### What is being asked
Does each of these statements agree with the text on Japanese charsets? For each one, answer yes or no and quote the deciding words of the text exactly.
1. The Windows character set is a standardized extension of JIS X 0208.
2. The EUC-JP series is used in most UNIXes and Linux.
3. The Unicode consortium officially defines a conversion table between Unicode and legacy character sets.

### Exercise text
|
Setting up Japanese charsets is quite difficult. This is mainly because:
-
The Windows character set is extended from the original legacy Japanese
standard (JIS X 0208) and is not standardized. This means that the strictly
standardized implementation cannot support the full Windows character set.
-
Mainly for historical reasons, there are several encoding methods in
Japanese, which are not fully compatible with each other. There are
two major encoding methods. One is the Shift_JIS series used in Windows
and some UNIXes. The other is the EUC-JP series used in most UNIXes
and Linux. Moreover, Samba previously also offered several unique encoding
methods, named CAP and HEX, to keep interoperability with CAP/NetAtalk and
UNIXes that can't use Japanese filenames. Some implementations of the
EUC-JP series can't support the full Windows character set.
-
There are some code conversion tables between Unicode and legacy
Japanese character sets. One is compatible with Windows, another one
is based on the reference of the Unicode consortium, and others are
a mixed implementation. The Unicode consortium does not officially
define any conversion tables between Unicode and legacy character
sets, so there cannot be standard one.
-
The character set and conversion tables available in iconv() depend
on the iconv library that is available. Next to that, the Japanese locale
names may be different on different systems. This means that the value of
the charset parameters depends on the implementation of iconv() you are using.
Though 2-byte fixed UCS-2 encoding is used in Windows internally,
Shift_JIS series encoding is usually used in Japanese environments
as ASCII encoding is in English environments.
|
|

### Available data
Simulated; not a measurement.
{"formula": "Rb2MnCl4", "space_group": "I4/mmm", "property": "band gap and magnetic moments under pressure", "method": {"name": "r²SCAN+U+rVV10 (U = 1.7 eV on Mn), from cells of slightly less and more volume with the shape and atoms relaxed, at 0 K", "program": "dft", "known_error": "In our tests of r²SCAN on nine mostly stiff crystals without moments, the gap's dE/d ln V was on average 1.0 eV from the measured one and its dE/dP 7 meV per GPa, though a soft crystal's error per GPa can be many times that, and those tests say nothing of a magnet's slopes."}, "notes": ["The remaining notes are on the crystal's structure and ground state.", "In our tests on five chlorides and bromides, the gap in r²SCAN with a U was up to 1.5 eV too narrow.", "r²SCAN+U+rVV10 can choose the wrong magnetic order, or give one to a crystal that really has none."], "caution": "Some of these results are doubtful; see the notes after them.", "values": {"gap_slope_with_pressure_meV_per_GPa": null, "gap_slope_with_log_volume_eV": null, "least_direct_gap_slope_with_log_volume_eV": 1.19, "log_moment_slope_with_log_volume": 0.08, "hydrostatic_bulk_modulus_GPa": 25.3}, "structure": {"cell": {"a": 5.015, "c": 16.096}, "sites": [["Rb", "4e", 0, 0, 0.3582], ["Mn", "2a", 0, 0, 0], ["Cl", "4c", 0, 0.5, 0], ["Cl", "4e", 0, 0, 0.1576]], "relaxed_in": "r²SCAN+U+rVV10 (U = 1.7 eV on Mn)", "starting_structure": "a measured one from the Crystallography Open Database"}, "ground_state": {"method": "r²SCAN+U+rVV10", "program": "dft", "energy_above_hull_meV_per_atom": 0, "band_gap_eV": 4.65, "magnetic_order": "antiferromagnetic"}, "notes_on_the_results": {"notes": ["With 2% less and more volume (steps of 0.02 in ln V), and the shape and atoms relaxed, in the same magnetic order, the pressure changes by +0.54 and −0.47 GPa, which is a bulk modulus of 25.3 GPa. Each 1% of volume changes a by 0.35% and c by 0.30%.", "The r²SCAN+U+rVV10 gap changes by −15 meV when squeezed and by −51 meV when stretched. Those make no single slope. The squeezed side alone gives a dE/d ln V of 0.74 eV and the stretched side −2.54, and neither counts as a result.", "The least direct gap changes by −27 meV when squeezed and by +21 meV when stretched, so its dE/d ln V is 1.19 eV and its dE/dP is −47.1 meV per GPa.", "The integral of the spin density's size, which is 0.70 μB per atom, changes by −0.17% when squeezed and by +0.16% when stretched, so d ln m/d ln V is 0.08.", "The remaining notes are on the crystal's structure and ground state.", "Only estimates put some other structures of this formula higher, so one may still be lower. They rest on stored DFT results in the DFT code's r²SCAN+U, shifted by a fit to the scale of the DFT code's r²SCAN+U+rVV10. Only the shift depends on structures that a learned potential relaxed."]}, "run_times": {"this_property": ["r²SCAN+U+rVV10 relaxation in a fixed cell, 8 runs (14 atoms, 120 k-points, spin-polarised): from 14 s (2 steps) to 20 s (4 steps) on 16 vCPUs (AMD EPYC), summing to 2.4 min.", "r²SCAN+U+rVV10 single point with band energies, 3 runs (14 atoms, 120 k-points, bands at 31 k-points, spin-polarised): 14 to 16 s each on 16 vCPUs (AMD EPYC), summing to 45 s.", "Together these used 50 vCPU-minutes."]}}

### Task solution
1. No: "is not standardized"
2. Yes: "the EUC-JP series used in most UNIXes and Linux"
3. No: "The Unicode consortium does not officially define any conversion tables between Unicode and legacy character sets"